Jaune Quick-to-See Smith
Site: MONACO
Curator: Risa Puleo
For over thirty years, Jaune Quick-to-See Smith (Enrolled Salish member of the Confederated Salish and Kootenai Tribes of the Flathead Reservation) has disrupted the iconicity of the United States map in paintings that insist upon the sovereignty of Native people, reclaiming the land’s image as a symbolic reclaiming of the land itself. For Counterpublic 2023, the artist began her research-intensive painting process for State Names Map: Cahokia by exploring St. Louis’s history of trade. Long before settlers arrived in the region then called Cahokia, it was the center of a vast trade network supported by the Mississippi River whose major and minor tributaries guided Native peoples from across the Americas including lands in Montana from where the artist is ancestrally descended. State Names Map: Cahokia asks us to look beyond the flattened space of the United States map to see the vastness of Indigenous life.

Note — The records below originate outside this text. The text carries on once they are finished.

DFT results

- α-cristobalite SiO2(101) with 4.9 single silanols per nm², surface O atom (bonded to Si, and to Zr of the adsorbate; 0.1 Å below the adsorbate-free surface's top heavy atom) beside reacted Zr(NEtMe)4 (turned into C12H34N4Zr (with H2 from the slab, on O)), coverage 0.61 per nm²: r2SCAN ΔSCF on r2SCAN+rVV10 geometries (remark: its lab check passed, but had no case like this; other products may be lower) O 1s binding energy (referenced to the vacuum level of the adsorbate-free surface, calibrated to one measured line) 536.63 eV, O 1s chemical shift referenced to the substrate's own O 1s line -1.35 eV, initial-state O 1s chemical shift referenced to the substrate signal -0.50 eV, final-state relaxation term in BE(O 1s) − BE(substrate O 1s) -0.85 eV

DFT results

vdW-DF2 run on Ge3 Si2 Sn1 (#156), Bi_Si (site 2 of 2), on 1 of 8 sublattice sites finished: DOS within ~0.4 eV of EF = 0.143 states/eV per atom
First-principles data

| Compound | Space group | Theory | Formation energy per atom [eV per atom] |
|---|---|---|---|
| Mn₃Pd₂₀P₆ | Fm3̄m | DFT (r2SCAN) | -0.5 |
| BaNi₂F₆ | P3̄1m | DFT (r2SCAN) | -2.9 |
| SrZnAsF | P4/nmm | r2SCAN+rVV10 | -2.1 |
| KTbO₂ | R3̄m | r2SCANh | -3.0 |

DFT results

According to HSE06, N$_{O}$ in monoclinic hafnium dioxide (P2$_1$/c) (O site with 3 Hf ligands, mean bond length 2.08 Å, net spin moment 0 μB when the charge is +3 and 1 μB when it is +2, metastable geometry at charge +3) (remark: one charge is never the lowest (negative U); a lower electronic state was found) has an offset ΔQ of the potential energy curve minima for charge states +3 and +2 of 2.93 amu^½ Å and a maximum atomic displacement between charge states +3 and +2 of 0.24 Å.
At the transition-state theory on ωB97M-V//r2SCAN+rVV10 level, dimethylbis(methylcyclopentadienyl)hafnium adsorbed on AlN(0001) with 0.75 ML NH$_2$ + 0.25 ML NH$_3$ on the surface Al atoms (1.00 nm² surface unit cell) (remark: not checked against measurements; the polar slab has an unscreened field) shows an Arrhenius parameter E$_a$ of molecular desorption at 250 °C of 0.73 eV, a log10 of the first-order rate constant for molecular desorption in s⁻¹ at 150 °C of 8.8, a log10 of the first-order rate constant for molecular desorption in s⁻¹ at 250 °C of 10.4, a log10 of the first-order rate constant for molecular desorption in s⁻¹ at 350 °C of 11.6 and a log10 of the first-order rate constant for molecular desorption in s⁻¹ at 450 °C of 12.3.
According to PBEsol on HSE06 geometries, the (P$_{C}$–H$_{i}$) defect complex in 4H-carborundum (P6$_3$mc) (4H polytype, charge +1, spin 1/2, on the hexagonal site of C, about Cs symmetry, nucleus: P with 1 H at 1.72 Å and 4 Si at 2.15 to 2.18 Å, part of the defect, 1.72 Å from the atom with the most spin) (remark: this charge is never the stable one) has a spin-up minus spin-down electron count in the atom's Voronoi cell of 0.108 electrons.
According to RPBE + dilute-defect thermodynamics, Vac$_{V}$ in vanadium disilicide (P6$_2$22) (remark: the same calculation in r2SCAN missed its lab check on diffusion in compounds) has an effective defect formation energy E$_f$,eff from the local Arrhenius slope of concentration at 300 °C, stoichiometric compound of 1.92 eV, an E$_f$^eff (300 °C, 0.2 at.% excess Si) of 0.00 eV and an E$_f$^eff (300 °C, 0.2 at.% excess V) of 3.19 eV.
According to r2SCAN+rVV10, non-polar orthorhombic (Pbcn) Hf0.5Zr0.5O2 with Sn on 6.25% of the cation sites (stress-free, one quasi-random Hf15Zr15Sn2O64 cell) has an effective coordination of Sn atoms of 5.9, a mean bond distance of Sn to its bonded neighbours of 2.065 Å, an effective coordination of Hf atoms of 5.8, a mean bond distance of Hf to its bonded neighbours of 2.081 Å, an effective coordination of Zr atoms of 5.8 and a mean bond distance of Zr to its bonded neighbours of 2.096 Å.
At the CCSD(T)//ωB97X-D3(BJ) level, the dissociation of an isolated SnFI$_3$ molecule into SnI$_3$ and F⁻ upon capture of a free electron (remark: not checked against measurements) shows a thermodynamic threshold energy at 0 K of 1.19 eV.
According to GGA-PBEsol, a single Ru adatom on a pseudomorphic two-layer Pd film on Ru(0001) (remark: the same calculation in r2SCAN+rVV10 missed its lab check on metal adatoms; the added element's arrangement is assumed) has an energy change on adsorbing an isolated atom on the surface (negative if bound) of -4.457 eV.
According to HSE06 on r2SCAN geometries, an O atom (neighbours Zn at 1.85 Å (which has 4 O), Zn at 1.98 Å (4 O), Zn at 2.00 Å (4 O), In at 2.26 Å (6 O); 2.45 Å from the defect) at interstitial H (charge 0; as H on metal; nearest metals Zn at 1.8 Å, Zn at 2.4 Å, Ga at 2.4 Å, In at 2.5 Å and In at 2.9 Å) in InGaZnO$_4$ (amorphous) (remark: a learned potential made the glass; this form is never the stable one in HSE06) has a ¹⁷O isotropic hyperfine coupling constant of -24.1 MHz, a smallest-magnitude principal value of the ¹⁷O hyperfine tensor of -9.0 MHz, an intermediate-magnitude ¹⁷O A-tensor principal component of -9.1 MHz and an oxygen-17 principal hyperfine parameter A of largest magnitude of -54.3 MHz.
At the ωB97M-V/SMD//B3LYP-D4 level, the second activated complex in the rupture of the Si–N bond of Si(NH$_2$)F$_2$–N(SiH$_3$)$_2$ (a cluster mimicking silicon nitride) by OH⁻ in aqueous medium (3 further explicit waters, etchant at 1 mol/L, associative path; at this point: 2 H transfers) shows a Wiberg bond index (WBI) for the Si-N bond to the departing group of 0.73, an intrinsic atomic orbital partial charge on the central silicon atom of 1.90 e and an IAO charge q(N) of the leaving atom of -1.32 e.
According to r²SCAN, a Ga atom (bonded to 4 O; 3.30 Å from the defect) at interstitial H (charge -1; as a hydroxyl; nearest metals In at 2.7 Å, In at 2.7 Å, In at 2.7 Å, Ga at 2.8 Å and In at 3.2 Å) in amorphous In-Ga-O with In:Ga = 3:1 (remark: not checked against measurements; a learned potential made the glass; metals trap two of the electrons, and in HSE06 such forms are almost never as stable as charge +1; includes a lasting rearrangement of the glass; without the cell's charged background, about 0.2 eV higher per unit of positive charge; with the core hole its sign may differ) has an initial-state Ga 1s core-level binding energy shift relative to the Ga average in the defect-free film of 0.25 eV and an initial-state Ga 1s core-level binding energy shift relative to the same atom in the defect-free structure of 0.17 eV.
At the optB88-vdW on rev-vdW-DF2 geometries level, an ordered monolayer of the phosphonic acid C18H39O3P (R-PO(OH)2 → RPO3H* + ½ H2, R = octadecyl) on adsorbate-free Cu(111) surface (1-molecule cell, 4.55 molecules/nm²) (remark: this kind of calculation missed its lab check; such changes were mostly too negative; noisy by about 0.05 eV) shows a WF shift vs. uncoated substrate of -0.96 eV.
According to B2GP-PLYP-D3(BJ)//ωB97X-D3(BJ), the gas-phase ion-pair process e⁻ + GeH$_3$(NH$_2$) → GeH$_3$⁺ + NH$_2$⁻ + e⁻ (remark: not checked against measurements) has a thermodynamic threshold energy at 0 K of 10.79 eV.
At the HSE06 level, Ta$_{Hf}$ in ordered Hf$_{0.5}$Zr$_{0.5}$O$_2$ (Pc) (chemically ordered alloy, most stable configuration at every charge state) (remark: not checked against measurements) shows a shift of the defect formation energy on -1.5% hydrostatic volume change, q = +1, Fermi level pinned at the valence band maximum of -73 meV, a shift of the defect formation energy on +1.5% hydrostatic volume change, q = +1, Fermi level pinned at the valence band maximum of 61 meV, a formation energy at -2% (001) biaxial strain relative to the unstrained crystal, charge state +1, Fermi level at the valence band maximum of -124 meV, a formation energy at +2% (001) biaxial strain relative to the unstrained crystal, charge state +1, Fermi level at the valence band maximum of 60 meV, a formation energy relative to the unstrained crystal at -1% strain under [100] uniaxial stress, charge +1, Fermi energy at the valence band edge of 11 meV and a formation energy relative to the unstrained crystal at +1% strain under [100] uniaxial stress, charge +1, Fermi energy at the valence band edge of -15 meV.
At the r²SCAN level, arsenic on a silicon site at a coherent twin boundary (CTB) on (111) in elemental silicon (Fd$\bar{3}$m) (q = +1) shows a Bader charge on As at the site closest to the fault plane of -1.19 e, a shortest interatomic distance from As at the site adjacent to the fault plane (closest site) of 2.425 Å, a Q$_{Bader}$(As), far from the fault of -1.21 e and a d$_{NN}$(As) far from the fault of 2.424 Å.
According to RPBE, a single cobalt adatom on a pseudomorphic nickel monolayer on cobalt (0001) (remark: the added element's arrangement is assumed) has a nearest-neighbour distance to Ni at the preferred adsorption site of 2.31 Å, a Δz from the clean surface's topmost atom, at the most stable binding site of 1.77 Å, a net atomic charge from Bader analysis at the most stable site of 0.16 e, an adatom spin moment magnitude (Hirshfeld) at the preferred adsorption site of 2.21 μB and a hcp versus fcc hollow energy difference, hcp minus fcc of -0.052 eV.
According to rev-vdW-DF2, the loss of one H atom from adsorbed AlH$_2$F to the Al/Ni-terminated NiAl(110) surface, leaving AlHF* and H* (remark: this method missed its lab check) has a forward barrier E$_a$,fwd, referenced to the adsorbed reactant of 0.09 eV and an apparent activation barrier, referenced to the gas-phase reactant of -1.91 eV.
According to HSE06, an added N atom (bonded to 3 Si at 1.71 to 1.76 Å; 4.1 Å into the 4H-SiC from the interface at the Si face (0001) of 4H-SiC) at a C vacancy with 3 N in place of 3 Si beside it (charge -3; 3.8 Å into the 4H-SiC from the interface at the Si face (0001) of 4H-SiC) in a stack of SiO$_2$ on 4H-SiC(0001) and (000-1) (remark: one small model of the interface; includes a wider rearrangement of the stack; atoms move off their sites) has a ground-state intrinsic atomic orbital charge q$_{IAO}$ of N of -1.05 e.
At the HSE06 on r2SCAN geometries level, an O atom (bonded to 3 In and 1 Zn; 3.17 Å from the defect) at an O vacancy holding two H (charge +2; as one H on metal and a hydroxyl; the missing O was bonded to 3 In and 1 Zn; nearest metals In at 2.1 Å, In at 2.1 Å, In at 2.6 Å, Zn at 2.7 Å and In at 3.6 Å) in amorphous InGaZnO_x (In/Ga/Zn molar ratio 5/1/3) (remark: such values missed their lab check; a learned potential made the glass; includes a lasting rearrangement of the glass) shows an oxygen-17 quadrupolar coupling C_Q of 2.88 MHz.
At the ωB97M(2)//PBE0-D3(BJ) level, the gas-phase reaction GeH3(nPr) → GeH2 + C3H8 (remark: the same calculation in ωB97M-V missed its lab check) shows a one-step enthalpic barrier at 298 K of 253.2 kJ/mol.
At the transition-state theory on optB88-vdW//r2SCAN+rVV10 (no better than guessing on published processes) level, the initial uptake of SiH3(NSi2H6) with no inhibitor on clean TiN(100) vs. amorphous Si$_3$N$_4$ (4.3 NH$_2$/nm², 4.3 NH/nm²) (p$_{precursor}$ = 10 Pa) (remark: r2SCAN+rVV10 missed its lab check on sticking probabilities; first steps on ideal surfaces, not a film's selectivity; one patch of a glass that a learned potential made; the slab has a lower form; this approach missed its lab check on selectivity; uptake on Si3N4 may be too low; uptake on TiN(100) may be too high) shows a base-10 logarithm of the TiN(100)-to-Si$_3$N$_4$ uptake rate ratio at 150 °C of 8.1.
According to PBE0-D3(BJ), gaseous Sr(C5Me5)2 has a dipole moment of the molecule, μ of 2.30 D, an E$_{HOMO}$ of -5.14 eV, a calculated HOMO–LUMO gap of 4.13 eV, a zero-point correction of 1156.8 kJ/mol, a molar entropy under standard conditions of pressure, 298 K of 752 J/(mol K) and a strongest infrared absorption peak, harmonic wavenumber of 3021 cm-1.
At the PBE0-D3(BJ)//ωB97X-D3(BJ) level, the dissociation of an isolated MoFCl$_5$ molecule into MoCl$_5$ and F⁻ upon capture of a free electron (remark: not checked against measurements) shows a thermodynamic threshold energy at 0 K of -0.51 eV.
According to rev-vdW-DF2//r2SCAN+rVV10, trisilylamine adsorbed on Si0.5Ge0.5(100)-(2×1), with one Cl on each dimer atom (adsorbed without dissociation, 0.82/nm²) (remark: not checked against measurements; one random arrangement of the alloy; at best metastable, as a reacted form is lower in r2SCAN+rVV10) has an E$_{ads}$ (negative for stable adsorption) of -0.31 eV.
At the RPBE on rescaled rev-vdW-DF2 geometries level, I in place of one Ta atom 0.8 Å below the Si-terminated TaSi2(10-12) surface (I relaxes off the site) (remark: the same calculation in rev-vdW-DF2 missed its lab check on pure metals; a host atom moved far off its site; reference state: metastable, as a structure with a displaced host atom lies lower) shows a segregation energy ΔE$_{seg}$ referenced to a like site 4.2 Å beneath the surface (negative values favour this site) of -5.91 eV.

Quick-to-See Smith re-enlivens these networks in her map painting installed at Monaco, an artist-run cooperative in the center of the State Streets neighborhood—so called because its north-south-running avenues are named for US states while its east-west streets are named for Native nations. Throughout the State Streets neighborhood, curator Risa Puleo uses the format of the exhibition label to adapt street signs installed throughout the neighborhood (see the visitor map for more information) to bring forward the histories of dispossession hidden within them. Thus, for example, the crossing of Missouri Avenue and Osage Street indexes the history of nine treaties that forcibly removed Osage people from their ancestral homelands between 1808 and 1865 in the process of establishing Missouri’s statehood. Similarly, the intersection of Tennessee Avenue and Cherokee Avenue (where Monaco is located) references the Trail of Tears.

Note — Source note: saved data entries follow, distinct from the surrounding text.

When Cs8AmO6 (space group R-3) is calculated with r2SCAN+rVV10 shifted to the HSE06 gap, the calculated absorption onset energy minus bandgap is 0.15 eV, the direct absorption onset at α = 10 μm⁻¹ is 3.47 eV, the direct-transition absorption coefficient α(589 nm) is 1.9 per μm and the ideal solar cell efficiency for a 0.5 μm thick absorber with direct absorption only is 22.4 %.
{"compound": "rhombohedral antimony telluride", "system": "tungsten on the antimony site", "method": "HSE06", "distance between W and its nearest neighbor Te in the 0 charge state [angstrom]": 2.80, "off-centre displacement of the W atom at charge 0 [angstrom]": 0.24}
{"compound": "trigonal tellurium", "system": "tungsten at an interstitial site", "method": "HSE06", "distance between W and its nearest neighbor Te in the +3 charge state [angstrom]": 2.60, "distance between W and its nearest neighbor Te in the +1 charge state [angstrom]": 2.64, "distance between W and its nearest neighbor Te in the 0 charge state [angstrom]": 2.64, "distance between W and its nearest neighbor Te in the -2 charge state [angstrom]": 2.59}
First-principles data

YNiAl4Ge2(11-20) in No. 166, 8.1 Å film by HSE06 -> computed band-gap energy 0.0 eV
CeAl in No. 63 by r²SCAN -> computed band-gap energy 0.0 eV
SrPtAuSn2(1 0 0) in No. 129, 9.4 Å film by PBEsol -> computed band-gap energy 0.0 eV
Hf2N(10-10) in No. 164, 16.7 Å film by HSE06 -> computed band-gap energy 0.0 eV
BaSrAg4Sn2S4Se4 in No. 3 by HSE06 -> computed band-gap energy 1.1 eV
Sr5Si4, (010) thin film, about 7 Å thick by HSE06 -> computed band-gap energy 0.0 eV
Gd2Te3 in No. 62 by r²SCAN (remark: doubtful: the gap is so narrow that the bands may be crossed or inverted) -> computed band-gap energy 0.1 eV
beta-Co(1 1 1), 14.0 Å film by PBEsol -> computed band-gap energy 0.0 eV; vs observed: bulk Co (A1, Fm-3m): band gap 0 eV (metallic, no gap)
Bi2Se2Te in No. 8 by HSE06+D3 -> computed band-gap energy 0.8 eV; vs observed: Bi2Se2Te (alloy, R-3m): band gap 0.25 eV (ARPES at 10-80 K)
Zr2N2O(1 0 0) in No. 139, 8.0 Å film by PBEsol -> computed band-gap energy 2.2 eV
RaPo(0 0 1) in No. 225, 14.6 Å film by HSE12 -> computed band-gap energy 2.5 eV
Co2PtNiCu4(11-20) in No. 156, 6.4 Å film by HISS -> computed band-gap energy 0.0 eV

State Names Map: Cahokia is complimented by a canoe, similar to vessels that some Native people used to navigate the river in their trips to Cahokia. Jaune Quick-to-See Smith’s version is constructed from the wood of the Osage orange tree, named for the Native people who lived in Missouri and Arkansas where the tree grows. Additionally, the artist has filled the canoe with cast-resin recreations of the type of objects that would have been traded at Cahokia before and after settlement.

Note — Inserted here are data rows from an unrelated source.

DFT results

r2SCAN+rVV10 gives BaSr₂PbCl₈ in Pmmm a 5p-projected electron count per Ba site in the occupied bands of 6.0, a mean energy of the filled barium 5p states measured from the valence band edge of -10.45 eV, a 6s-projected electron count per Pb site in the occupied bands of 2.0, a mean energy of the filled lead 6s states measured from the valence band edge of -5.59 eV, a 6p-projected electron count per Pb site in the occupied bands of 1.2 and a 3p-projected electron count per Cl site in the occupied bands of 5.7.
r2SCAN+rVV10 predicts that KAgTeCl6 in P312 has a 5p-projected electron count per Te site in the occupied bands of 2.6, a 3p-projected electron count per Cl site in the occupied bands of 5.5 and a mean energy of the filled chlorine 3p states measured from the valence band edge of -2.49 eV.
r²SCAN predicts that BaPd2Zn2 in I4/mmm has a 5p-projected electron count per Ba site in the occupied bands of 6.0, a centre of gravity of the occupied Ba 5p states with respect to the Fermi energy of -13.70 eV, a 4d-projected electron count per Pd site in the occupied bands of 9.6, a centre of gravity of the occupied Pd 4d states with respect to the Fermi energy of -2.98 eV, a 3d-projected electron count per Zn site in the occupied bands of 10 and a centre of gravity of the occupied Zn 3d states with respect to the Fermi energy of -7.35 eV.
r2SCAN+rVV10 predicts that RbLiBaCl₄ in P2₁/m has a 4p-projected electron count per Rb site in the occupied bands of 6.0, a mean energy of the filled rubidium 4p states measured from the valence band edge of -8.61 eV, a 5p-projected electron count per Ba site in the occupied bands of 6.0, a mean energy of the filled barium 5p states measured from the valence band edge of -10.72 eV, a 3p-projected electron count per Cl site in the occupied bands of 5.8 and a mean energy of the filled chlorine 3p states measured from the valence band edge of -1.18 eV.
r²SCAN predicts that CaMgCu₂Ga₂ in P3̄m1 has a 3d-projected electron count per Cu site in the occupied bands of 9.7, a centre of gravity of the occupied Cu 3d states with respect to the Fermi energy of -3.39 eV, a 4s-projected electron count per Ga site in the occupied bands of 1.5, a centre of gravity of the occupied Ga 4s states with respect to the Fermi energy of -6.41 eV, a 4p-projected electron count per Ga site in the occupied bands of 3.1 and a centre of gravity of the occupied Ga 4p states with respect to the Fermi energy of -2.51 eV.
r²SCAN predicts that Pd8AlGe2 in Immm has a 4d-projected electron count per Pd site in the occupied bands of 9.3, a centre of gravity of the occupied Pd 4d states with respect to the Fermi energy of -3.06 eV, a 3p-projected electron count per Al site in the occupied bands of 1.9, a centre of gravity of the occupied Al 3p states with respect to the Fermi energy of -3.98 eV, a 4s-projected electron count per Ge site in the occupied bands of 1.4 and a centre of gravity of the occupied Ge 4s states with respect to the Fermi energy of -9.32 eV.
r²SCAN gives Ba5Pb3Cl in C2/m a 3p-projected electron count per Cl site in the occupied bands of 5.8 and a centre of gravity of the occupied Cl 3p states with respect to the Fermi energy of -5.97 eV.
r2SCAN+rVV10 predicts that ordered CaBr₀.₅Cl₁.₅ in C2/m has a 4p-projected electron count per Br site in the occupied bands of 5.7, a mean energy of the filled bromine 4p states measured from the valence band edge of -0.79 eV, a 3p-projected electron count per Cl site in the occupied bands of 5.8 and a mean energy of the filled chlorine 3p states measured from the valence band edge of -1.63 eV.
r²SCAN gives MnRuSn₄ in I4/mcm a 5p-projected electron count per Sn site in the occupied bands of 2.6 and a centre of gravity of the occupied Sn 5p states with respect to the Fermi energy of -3.88 eV.
r2SCAN+U predicts that NaFe3O5 in Pnnm has a 3d-projected electron count per Fe site in the occupied bands of 5.7, a mean energy of the filled iron 3d states measured from the valence band edge of -6.22 eV, a 2p-projected electron count per O site in the occupied bands of 5.2 and a mean energy of the filled oxygen 2p states measured from the valence band edge of -3.46 eV.
r²SCAN gives InTc₃O₁₂ in R3c a 5s-projected electron count per In site in the occupied bands of 0.4, a mean energy of the filled indium 5s states measured from the valence band edge of -5.41 eV, a 5p-projected electron count per In site in the occupied bands of 0.6, a mean energy of the filled indium 5p states measured from the valence band edge of -3.74 eV, a 4d-projected electron count per Tc site in the occupied bands of 4.2 and a mean energy of the filled technetium 4d states measured from the valence band edge of -3.90 eV.
r2SCAN+rVV10 gives Sr(ClO₄)₂·4H₂O in P1̄ a 1s-projected electron count per H site in the occupied bands of 0.3, a mean energy of the filled hydrogen 1s states measured from the valence band edge of -6.13 eV, a 3p-projected electron count per Cl site in the occupied bands of 1.4, a mean energy of the filled chlorine 3p states measured from the valence band edge of -7.17 eV, a 2p-projected electron count per O site in the occupied bands of 4.8 and a mean energy of the filled oxygen 2p states measured from the valence band edge of -2.72 eV.
r²SCAN predicts that Ba₂Au₆GaSi in Fm3̄m has a 5p-projected electron count per Ba site in the occupied bands of 6.0, a centre of gravity of the occupied Ba 5p states with respect to the Fermi energy of -14.17 eV, a 5d-projected electron count per Au site in the occupied bands of 9.8, a centre of gravity of the occupied Au 5d states with respect to the Fermi energy of -4.66 eV, a 4s-projected electron count per Ga site in the occupied bands of 1.3 and a centre of gravity of the occupied Ga 4s states with respect to the Fermi energy of -7.40 eV.
r2SCAN+rVV10 gives Fr2KNbTe4 in I-42m a 5p-projected electron count per Te site in the occupied bands of 4.7 and a mean energy of the filled tellurium 5p states measured from the valence band edge of -1.17 eV.
r²SCAN gives CaPd₂Ga₂ in P4/nmm a 4d-projected electron count per Pd site in the occupied bands of 9.3, a centre of gravity of the occupied Pd 4d states with respect to the Fermi energy of -3.57 eV, a 4s-projected electron count per Ga site in the occupied bands of 1.3, a centre of gravity of the occupied Ga 4s states with respect to the Fermi energy of -6.55 eV, a 4p-projected electron count per Ga site in the occupied bands of 2.3 and a centre of gravity of the occupied Ga 4p states with respect to the Fermi energy of -2.95 eV.
r2SCAN+rVV10 gives CsPrZnTe₃ in Cmcm a 5p-projected electron count per Cs site in the occupied bands of 6.0, a mean energy of the filled cesium 5p states measured from the valence band edge of -8.39 eV, a 5d-projected electron count per Pr site in the occupied bands of 2.0, a 3d-projected electron count per Zn site in the occupied bands of 10, a mean energy of the filled zinc 3d states measured from the valence band edge of -6.83 eV and a 5s-projected electron count per Te site in the occupied bands of 1.8.
r2SCAN+rVV10 predicts that C₁₄H₁₀N₂O₂ in P1̄ has a 2p-projected electron count per C site in the occupied bands of 2.6, a mean energy of the filled carbon 2p states measured from the valence band edge of -5.73 eV, a 1s-projected electron count per H site in the occupied bands of 0.7, a mean energy of the filled hydrogen 1s states measured from the valence band edge of -6.17 eV, a 2p-projected electron count per O site in the occupied bands of 4.2 and a mean energy of the filled oxygen 2p states measured from the valence band edge of -4.84 eV.
r²SCAN gives G-phase Zr₆Co₇Al₁₆ a 4d-projected electron count per Zr site in the occupied bands of 3.2, a centre of gravity of the occupied Zr 4d states with respect to the Fermi energy of -2.00 eV, a 3d-projected electron count per Co site in the occupied bands of 8.0, a centre of gravity of the occupied Co 3d states with respect to the Fermi energy of -1.94 eV, a 3p-projected electron count per Al site in the occupied bands of 2.3 and a centre of gravity of the occupied Al 3p states with respect to the Fermi energy of -3.67 eV.
r²SCAN gives Zr₂RhGe₂ in C2/m a 4d-projected electron count per Zr site in the occupied bands of 3.0, a centre of gravity of the occupied Zr 4d states with respect to the Fermi energy of -2.25 eV, a 4d-projected electron count per Rh site in the occupied bands of 8.4, a centre of gravity of the occupied Rh 4d states with respect to the Fermi energy of -3.07 eV, a 4s-projected electron count per Ge site in the occupied bands of 1.3 and a centre of gravity of the occupied Ge 4s states with respect to the Fermi energy of -9.49 eV.
r²SCAN gives MgRh₃Ga₂ in P6/mmm a 4d-projected electron count per Rh site in the occupied bands of 8.4, a centre of gravity of the occupied Rh 4d states with respect to the Fermi energy of -2.18 eV, a 4s-projected electron count per Ga site in the occupied bands of 1.2, a centre of gravity of the occupied Ga 4s states with respect to the Fermi energy of -6.88 eV, a 4p-projected electron count per Ga site in the occupied bands of 2.2 and a centre of gravity of the occupied Ga 4p states with respect to the Fermi energy of -3.43 eV.
r2SCAN+rVV10 predicts that IrSF in R3m has a 5d-projected electron count per Ir site in the occupied bands of 7.5, a mean energy of the filled iridium 5d states measured from the valence band edge of -2.83 eV, a 3p-projected electron count per S site in the occupied bands of 4.0, a mean energy of the filled sulfur 3p states measured from the valence band edge of -4.94 eV, a 2p-projected electron count per F site in the occupied bands of 5.6 and a mean energy of the filled fluorine 2p states measured from the valence band edge of -5.73 eV.
r2SCAN+rVV10 gives Bi₂Nb₃Se₆ in P6₃/mcm a 6s-projected electron count per Bi site in the occupied bands of 1.9, a centre of gravity of the occupied Bi 6s states with respect to the Fermi energy of -10.84 eV, a 6p-projected electron count per Bi site in the occupied bands of 2.8, a centre of gravity of the occupied Bi 6p states with respect to the Fermi energy of -2.60 eV, a 4d-projected electron count per Nb site in the occupied bands of 4.2 and a centre of gravity of the occupied Nb 4d states with respect to the Fermi energy of -2.63 eV.
r2SCAN+rVV10 gives C₁₀H₁₁NO₃S in P1̄ a 2p-projected electron count per N site in the occupied bands of 3.9, a mean energy of the filled nitrogen 2p states measured from the valence band edge of -3.16 eV, a 3p-projected electron count per S site in the occupied bands of 1.7 and a mean energy of the filled sulfur 3p states measured from the valence band edge of -6.97 eV.
r2SCAN+U predicts that BaTi₂Nb₂O₆ in P4/mmm has a 5p-projected electron count per Ba site in the occupied bands of 5.9, a centre of gravity of the occupied Ba 5p states with respect to the Fermi energy of -12.97 eV, a 3d-projected electron count per Ti site in the occupied bands of 2.2, a centre of gravity of the occupied Ti 3d states with respect to the Fermi energy of -3.86 eV, a 4d-projected electron count per Nb site in the occupied bands of 3.6 and a centre of gravity of the occupied Nb 4d states with respect to the Fermi energy of -3.04 eV.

State Names Map: Cahokia is presented with support from The Horseman Foundation and Garth Greenan Gallery.
About the artist
Jaune Quick-to-See Smith has been creating complex abstract paintings and prints since the 1970s grounded in themes of personal and political identity. Smith has received the Academy of Arts and Letters Purchase Award, the Joan Mitchell Foundation Painters Grant, the Women’s Caucus for the Arts Lifetime Achievement, and more. She’s been an Art Table Artist Honoree, was elected to the National Academy of Art in New York, received the Living Artist of Distinction Award at the Georgia O’Keeffe Museum, and has received four honorary doctorates. Smith’s work is included in the collections of the Museum of Modern Art in Ecuador, the Museum of Mankind in Austria, The Walker Art Center in Minneapolis, The Smithsonian American Art Museum, the Museum of Modern Art, the Brooklyn Museum, the Metropolitan Museum of Art, and The Whitney Museum of American Art.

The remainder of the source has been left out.